Imposition of planning laws on land drainage ‘bureaucracy gone mad’

FARMERS say the imposition of planning laws on the draining of land is "bureaucracy gone mad" and an assault on property rights.

Irish Cattle and Sheep Farmers’ Association (ICSA) president Gabriel Gilmartin said farmers will have to shelve their land improvement projects due to the new draconian measures.

Following a court ruling by the European Court of Justice, any drainage works will now have to conform to statutory instruments requiring either planning permission from a local authority or a consent from the Department of Agriculture, Food and the Marine, and with the potential for an Environmental Impact Assessment.

Environment Minister Phil Hogan said that the Oireachtas has no choice but to adopt planning regulations which will reduce the exemption threshold for the drainage of wetlands from the old 20-hectare limit down to one-tenth of a hectare.

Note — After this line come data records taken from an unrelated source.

Calculated properties

| Compound | Space group | Theory | Result | measured |
|---|---|---|---|---|
| Bi7O5F11 | C2 | r²SCAN+rVV10 | ρ_calc 8.69 g/cc; decomposition energy (negative if stable) -5 meV per atom; cohesive energy 4.07 eV/atom | - |
| LaTe3 | Cmcm | optB86b-vdW | ρ_calc 6.76 g/cc; decomposition energy (negative if stable) -7 meV per atom; DOS at the Fermi level 0.24 per eV per atom | density 6.88 g/cm³ (orthorhombic (pseudotetragonal)) |
| CuCoS4 | P21/c | GGA-PBE | ρ_calc 4.63 g/cc; decomposition energy (negative if stable) 51 meV per atom; cohesive energy 3.70 eV/atom; DOS at the Fermi level 0.30 per eV per atom | - |
| BaAgTeCl | P4/nmm | r²SCAN+rVV10 | ρ_calc 5.92 g/cc; decomposition energy (negative if stable) 2 meV per atom; cohesive energy 4.01 eV/atom | - |
| KFeTe2 | C2/m | r²SCAN | ρ_calc 4.13 g/cc; cohesive energy 3.13 eV/atom | - |
| CrO(OH) | P212121 | r²SCAN+U+rVV10 | ρ_calc 4.58 g/cc | CrO(OH) (bracewellite, Pnma): density 4.286 g/cm³ (X-ray density) |
| LiLaB2O5 | C2221 | r²SCAN | ρ_calc 4.12 g/cc; decomposition energy (negative if stable) 36 meV per atom; cohesive energy 6.53 eV/atom | - |
| Na4ClF5 | R-3m | r²SCAN+rVV10 | ρ_calc 2.77 g/cc; decomposition energy (negative if stable) 27 meV per atom; cohesive energy 3.51 eV/atom | - |
| Li2ZrBr4Cl2 | Cc | r²SCAN | ρ_calc 3.41 g/cc | - |
| NiB2O4 | C2/c | r²SCAN+U | ρ_calc 4.46 g/cc; decomposition energy (negative if stable) -8 meV per atom | - |
| Sr2CoSbO6 | P-1 | r²SCAN+U | ρ_calc 6.06 g/cc; decomposition energy (negative if stable) -2 meV per atom | - |
| TiCl3 | P-31c | r²SCAN+rVV10 | ρ_calc 2.73 g/cc; decomposition energy (negative if stable) -79 meV per atom; cohesive energy 4.20 eV/atom | TiCl3 (hexagonal): density 2.64 g/cm³ (298 K); TiCl3 (phase not stated): cohesive energy 3.93 eV per atom (heats of formation) |
| MoCrB4 | R-3m | r²SCAN | ρ_calc 6.27 g/cc; decomposition energy (negative if stable) 16 meV per atom; cohesive energy 6.03 eV/atom; DOS at the Fermi level 0.35 per eV per atom | - |
| ZnIn2Se4 | I-4 | r²SCAN+rVV10 | ρ_calc 5.41 g/cc; decomposition energy (negative if stable) -19 meV per atom; cohesive energy 3.28 eV/atom | density 5.44 g/cm³ (defect chalcopyrite) |
| Fe4Co3Ga | R-3m | r²SCAN | ρ_calc 8.42 g/cc; decomposition energy (negative if stable) 40 meV per atom; cohesive energy 4.63 eV/atom; DOS at the Fermi level 0.29 per eV per atom | - |
| TaNi2Be | Fm-3m | r²SCAN | ρ_calc 10.73 g/cc; decomposition energy (negative if stable) 150 meV per atom; cohesive energy 5.49 eV/atom; DOS at the Fermi level 0.82 per eV per atom | - |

Simulation summary

Ti4SiC2 (No. 63); r2SCAN meta-GGA; bulk modulus B0: 189 GPa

compound; method; remark; static ε_zz of the film (z along the normal)
orthorhombic ScAlN₂(110)/bcc Mo(110); r²SCAN+rVV10; this method missed its lab check; 10.3
hexagonal BeO(10-10)/fcc Pd(100); r²SCAN+rVV10; this method missed its lab check; 6.71
monoclinic ZrO₂(110)/fcc Au(100); r²SCAN+rVV10; this method missed its lab check; 20.9
orthorhombic Si₂CN₄(100)/cubic NiAl(110); r²SCAN+rVV10; this method missed its lab check; 5.12
tetragonal LaOBr(001)/fcc Cu(100); r²SCAN+rVV10; this method missed its lab check; 11.1
P3121 GeO2(10-10) on Im-3m Nb(110); r²SCAN+rVV10; this method missed its lab check; 6.42
trigonal SiO₂(10-10)/fluorite-type NiSi₂(110); r²SCAN+rVV10; this method missed its lab check; 4.59
orthorhombic CaZrO₃(100)/1L-MoS₂; r²SCAN+rVV10; this method missed its lab check; 27.9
1. ThMn2Co3 (30-31) surface (No. 191): r2SCAN meta-GGA work function 3.53 eV
2. cubic spinel cadmium indate: py-sc-fermi, on r²SCAN+rVV10's energies with HSE06's band edges (remark: for the dopant alone) log10 of the free electrons per cm³ at 300 K 19.1, Fermi level at 300 K, below the conduction-band bottom -0.10 eV
3. MnAg20Au15 (No. 25): r2SCAN meta-GGA bulk modulus 122 GPa
4. Ga2BiP (No. 122), magnesium interstitial defect (Mg_i): r²SCAN+rVV10 change of the cell's net moment with one Mg atom added 0.00 μB
5. Sr3Zr2O7 (I4/mmm), start: r²SCAN: G0W0 from r²SCAN least direct gap by G0W0 from r2SCAN 5.78 eV, excess of the least direct gap over the band gap by G0W0 from r2SCAN 0.30 eV
6. Fe7Ni3 (No. 123): r2SCAN meta-GGA formation energy -0.04 eV per atom
7. Bi2MoO4(TeO3)2 (No. 15): HSE06 hybrid DFT calculated least direct gap 3.50 eV
8. Rh16W7SeO48 (No. 69): r2SCAN meta-GGA density 8.13 g/cm³, energy above competing phases 34 meV/atom, cohesive energy 5.32 eV/atom
9. thiospinel nickel cobalt sulfide: r2SCAN meta-GGA density 5.04 g/cm³, energy above competing phases -2 meV/atom, cohesive energy 4.24 eV/atom, states at Fermi level 0.42 per eV per atom
10. LiTa5Ru6 (No. 71): r2SCAN meta-GGA density 13.84 g/cm³, energy above competing phases -32 meV/atom, cohesive energy 7.02 eV/atom, states at Fermi level 0.50 per eV per atom
11. Ba2CuScO4 (No. 123): r²SCAN+U+rVV10 formation energy -2.88 eV per atom
12. RbAgS3 (C2/c): r2SCAN meta-GGA bulk modulus 16 GPa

Ni5SiSeS [Cmcm] by SG4 => density of states N(E) averaged over approximately E_F ± 0.4 eV 0.562 states/eV per atom
IrSn4 [C2/m], Vac_Sn×, 30-atom cell by PBEsol => density of states N(E) averaged over approximately E_F ± 0.4 eV 0.419 states/eV per atom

Simulation summary

[CHGNet 0.3.0 (machine-learned potential)] W3MoO12 [Cm]: shear modulus (Hill average) = 45.05 GPa, Young's modulus (Hill average) = 122.3 GPa, Poisson's ratio (Hill average) = 0.357, longitudinal speed of sound in a polycrystal = 5.812 km/s, transverse speed of sound in a polycrystal = 2.739 km/s, elastic Debye temperature = 376.3 K
[PET-MAD-S 1.6+D3(BJ) (machine-learned potential)] BiAsSe₂Te [R3m, no. 160]: shear modulus (Hill average) = 16.96 GPa, Young's modulus (Hill average) = 44.13 GPa, elastic constant C11 = 69.76 GPa, elastic constant C12 = 35.53 GPa, elastic constant C13 = 23.58 GPa, elastic constant C33 = 42.88 GPa
[GFN1-xTB (tight binding)] 3C-SiC [F-43m]: shear modulus (Hill average) = 137.3 GPa, Young's modulus (Hill average) = 336.7 GPa, energy relative to the P-6m2 structure = -416.0 meV/atom, Poisson's ratio (Hill average) = 0.226, Vickers hardness (empirical estimate) = 20.74 GPa; vs measured: shear modulus = 191 GPa (β), Young's modulus = 410 GPa (3C, polycrystal), Poisson's ratio = 0.16 (beta, ceramic, sintered, about 93% dense), Vickers hardness = 2500 kgf/mm² (β, pressureless-sintered dense commercial ceramic)
[CHGNet 0.3.0 (machine-learned potential)] SnGeO4 [Cmmm]: shear modulus (Hill average) = 67.28 GPa, Young's modulus (Hill average) = 179.4 GPa, Poisson's ratio (Hill average) = 0.334, longitudinal speed of sound in a polycrystal = 6.524 km/s, transverse speed of sound in a polycrystal = 3.261 km/s, elastic Debye temperature = 487.2 K
[MACE-MPA-0 (machine-learned potential)] PdIrSi2 [P21/m]: shear modulus (Hill average) = 77.79 GPa, Young's modulus (Hill average) = 201.7 GPa
[PBE+D3(BJ)] aluminum oxyfluoride [Pmmn, no. 59]: shear modulus (Hill average) = 56.35 GPa, Young's modulus (Hill average) = 133.8 GPa, Poisson's ratio (Hill average) = 0.187
[MACE-MPA-0 (machine-learned potential)] CaNbO₂S [P4/mmm, no. 123]: shear modulus (Hill average) = 43.14 GPa, Young's modulus (Hill average) = 117.3 GPa, elastic constant C11 = 334.2 GPa, elastic constant C12 = 100.7 GPa, elastic constant C13 = 57.82 GPa, elastic constant C33 = 205.1 GPa
[SevenNet-l3i5 (machine-learned potential)] Co₃PdSi₄ [R3, no. 146]: shear modulus (Hill average) = 50.83 GPa, Young's modulus (Hill average) = 141.4 GPa, elastic constant C11 = 295.5 GPa, elastic constant C12 = 175.6 GPa, elastic constant C13 = 180.0 GPa, elastic constant C33 = 284.6 GPa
First-principles data

Hf6N2O (P-31m), Se substituting for N, 1 in 6 / PBEsol / electronic DOS in a window of about ±0.4 eV centered on the Fermi energy 0.612 states/eV per atom
Ir3Cu (P4/mmm), Rh substituting for Ir (next to 12 Ir), 8.33% Rh / PBEsol / electronic DOS in a window of about ±0.4 eV centered on the Fermi energy 0.848 states/eV per atom
AlCa2Sr (P4/mmm, no. 123), neutral V_Al center, periodic cell with 32 atoms / r2SCAN / electronic DOS in a window of about ±0.4 eV centered on the Fermi energy 0.883 states/eV per atom
Cu3Cr4YO12 (Im-3, no. 204), W_Cr center, substituted fraction x = 1/8 / PBEsol / electronic DOS in a window of about ±0.4 eV centered on the Fermi energy 0.319 states/eV per atom / spin polarisation in the vicinity of the Fermi level 83.06 % / total spin moment ms of the cell 12 μ_B / largest local spin magnetic moment μ_spin 1.993 μ_B
CrNi2 (I4/mmm), neutral Ni-on-Cr antisite, 27-atom cell / HSE06 / electronic DOS in a window of about ±0.4 eV centered on the Fermi energy 0.715 states/eV per atom
NiSr2Ge (R3m, no. 160) / HSE06 / electronic DOS in a window of about ±0.4 eV centered on the Fermi energy 0.628 states/eV per atom
Ga3Ir2Ba (Cmcm, no. 63), Al_Ga center (6-fold site), substituted fraction x = 1/12 / MS-B86bl / electronic DOS in a window of about ±0.4 eV centered on the Fermi energy 0.424 states/eV per atom
Al2TaTi4C3 (R3m, no. 160), S_C center (site 3 of 3), substituted fraction x = 1/12 / r2SCAN / electronic DOS in a window of about ±0.4 eV centered on the Fermi energy 0.349 states/eV per atom
V5Ni (Cmmm) / r2SCAN+rVV10 / electronic DOS in a window of about ±0.4 eV centered on the Fermi energy 1.157 states/eV per atom
MgScPd6 (P4/mmm), neutral Mg-on-Sc antisite, 32-atom cell / r2SCAN / electronic DOS in a window of about ±0.4 eV centered on the Fermi energy 0.780 states/eV per atom
ScAsTe (P4/nmm), Ge substituting for As, 1 in 8 / M06-SX / electronic DOS in a window of about ±0.4 eV centered on the Fermi energy 0.200 states/eV per atom
Pd2PtTe6 (P-3m1, no. 164) / r2SCAN / electronic DOS in a window of about ±0.4 eV centered on the Fermi energy 0.434 states/eV per atom
RuCr3 (P4/mmm, no. 123), W_Cr center (13-fold site), substituted fraction x = 1/24 / optB86b-vdW / electronic DOS in a window of about ±0.4 eV centered on the Fermi energy 1.106 states/eV per atom / spin polarisation in the vicinity of the Fermi level 10.59 % / total spin moment ms of the cell 6.912 μ_B / largest local spin magnetic moment μ_spin 0.712 μ_B
Cu4Sr2AsSb3 (P-4m2, no. 115) / HISS / electronic DOS in a window of about ±0.4 eV centered on the Fermi energy 0.238 states/eV per atom
W3TaS5Se3 (P3m1, no. 156) / rVV10 / electronic DOS in a window of about ±0.4 eV centered on the Fermi energy 0.203 states/eV per atom
Zn6Ca2Si3 (P31m, no. 157) / r2SCAN / electronic DOS in a window of about ±0.4 eV centered on the Fermi energy 0.206 states/eV per atom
Computed values

formula & space group & system & method & result \\
\hline
ruthenium & P63/mmc & interstitial bromine, ground-state configuration, Br adjacent to 4 Ru & DFT-r2SCAN & smallest ħω of the three localized Br modes in a rigid host lattice 40 meV; intermediate ħω of the three localized Br modes in a rigid host lattice 40 meV; highest Br vibrational frequency ħω in the rigid-lattice approximation 47 meV \\
titanium disilicide & Fddd & Br_i diffusion, in its stable configuration Br displaces Si and occupies its site, at the highest-energy transition state for 3D diffusion, Br coordinated by 2 Ti and 6 Si, host Si off its regular sites & DFT-r2SCAN & vibrational quantum of Br for the lower of two modes orthogonal to the reaction coordinate (rigid host) 18 meV; higher Br vibrational frequency ħω normal to the jump path in a rigid host lattice 32 meV \\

Furthermore, the threshold for a mandatory environmental impact assessment (EIA) of drainage of wetlands will be reduced from 20 to two hectares. This will impact most upon farmers with wetlands including Shannon Callows, turloughs, swamps and marshes, floodplains and cliffs.

Mr Gilmartin said: "For some time now, farmers have had to put up with Big Brother watching them, but it’s now got to the stage that Big Brother wants more, including the right to interfere and frustrate progressive farming.

"Many farmers will be asking where does it all stop? There seems to be no end to the ever-increasing bureaucratic nonsense and interference, all originating from Brussels but implemented with gusto by our own bureaucrats," he said.

"It also opens up the appalling vista of An Taisce and other assorted serial objectors intervening in normal farming operations on land that they don’t own and in farming decisions for which they have no economic responsibility or liability."

Outside of a list of wetland types, the requirement will be for an official consent from the Department of Agriculture before farmers can undertake all types of land improvement and reclamation.

Included in this list are the removal of field boundaries, the re-contouring of land by infill, the use of uncultivated land or semi-natural areas for intensive agriculture and drainage and irrigation.

There is also the possibility that an EIA will be required in these cases, where the amount of land concerned is above a certain threshold.

The IFA, ICMSA and other farm groups have all criticised this EU directive as a retrograde move which is punishing Irish farming despite its enviable environmental record, including planting 10,000km of new hedgerows, building over 3,000km of stonewalls, planting one million broadleaf native trees and recycling 20,000 tonnes of plastic in 2010 alone.